Apparently, a Sunday spent watching other teams on TV and then checking the subsequent published accounts -- the Steelers haven't lost since last Thursday, which afforded ample opportunity for such research -- clued Clark in as to how unfairly the Steelers are being treated locally.
"You watch the Eagles, you watch the big plays," Clark said. "You watch things given up. And I started checking other media outlets. You don't hear the things about them in their media that you hear about us. So either we're held to a higher standards (sic) or the people that write about us are turds."
I bring this to your attention not because I'm offended or because I feel the need to defend the media, but because it reveals startling perspective on how one of the veteran leaders on the team is melting down during a crisis the likes of which the Steelers haven't experienced since 2003.
"We're still (the) fourth-ranked defense in the NFL," Clark said. "And I think it's becoming increasingly more evident that we are held to a different standard, which is OK.
"I think you do that when you do the things we did last year. But I think what we have to realize and what other people have to realize is the reason we were on the cover of ‘ESPN The Magazine' as a defense, the reason we were talked about the way we were talked about, because what we did is not supposed to happen.
"Is it impossible to happen again? No. Is it probable? Yeah, no, I mean, yes. It's probable it can happen, but it's tough. What we did was special. So as soon as we stop trying to be the '08 Steeler defense and realize that we're a different team and we have to go about things in different ways to make plays, and until, I think, we're stopped being talked about on that level, it's going to be every week, ‘Are y'all ready for this challenge with the struggles y'all been going through, and this and that?'"
How's that make you feel about the Green Bay game, better or worse?
"We just have to go out and play Sunday," Clark said. "You have to leave that where it is. You gotta leave what happened against these other teams where it is and go out and perform now. It's about what we're going to do on this Sunday. We can't carry that baggage into this game."

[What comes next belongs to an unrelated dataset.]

| Formula | Space group | Case | Theory | Result |
|---|---|---|---|---|
| I1 Pb2 Sb1 | No. 166 | Cu interstitial | the study of a defect (r²SCAN+rVV10, against HSE06's band edges) | energy of formation of the defect with the Fermi energy at the gap centre, in the growth limit that favours it 1.34 eV; ΔE$_{f}$ of the interstitial (E$_{F}$ at mid-gap, μ of the pure element) 1.34 eV |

The baggage Clark apparently just can't let go of under any circumstances is over-packed with perceived inaccuracies as they relate to plays his teammates have been criticized for in the media.
You'd think he might want to let go of that stuff before anything else, given the more pressing concerns the Steelers are wrestling with at present.
Clark also cited "a bunch" of letters he received from fans, including one that maintained, in a nutshell, "Ryan, you and the defense thoroughly suck."
"When we win, you know, ‘Oh man, we doin' it for our fans,'" Clark said. "When we lose, you don't have no fans. It is what it is."
He acknowledged that, from a player's perspective, one negative letter or 10 negative letters "doesn't discount the whole Steeler Nation.
"It doesn't discount the people in California that send you letters ‘keep your head up, keep playing,'" Clark said. "We know it's not the whole, it's the minority.
"I have a bigger problem with y'all printing things about what people have done, and y'all wrong."
Clark was asked twice to cite an example of such.
"I have a lot of examples," he said.
And, apparently, a lot of issues.
Losing can do that to players and to a team.
Clark's meltdown confirmed the Steelers are as susceptible to succumbing to the pressures of their profession as anyone.
"I'm not going to be depressed," he insisted. "I'm not going to go home and beat my wife. I'm going to get on my knees every night and pray and thank God for the blessings I have every night, because even though you're going through some losses, you can't let this ruin your life, man."
Remarkably, Clark is the Steelers' reigning winner of the Chief Award, which has been bestowed since 1988 upon the member of the Steelers' organization who best exemplifies Art Rooney Sr.'s spirit of cooperation with the pro football writers.
As recently as a couple of weeks ago he poured his heart out to the microphones and minicams while trying to express what he and his teammates were going through during what at the time was only a three-game losing streak.
He only called out one media member -- specifically by name -- at that juncture.
And there was no reference whatsoever to fans turning on the team.
"I kinda gave y'all my soul; never again," Clark said.
"This year, increasingly, it's made me realize you have to play for your organization. You have to play for your teammates. You have to play for yourself, for your family. Because the people on the outside, they don't understand the frustration that you go through. They don't understand the work that you put into it every day."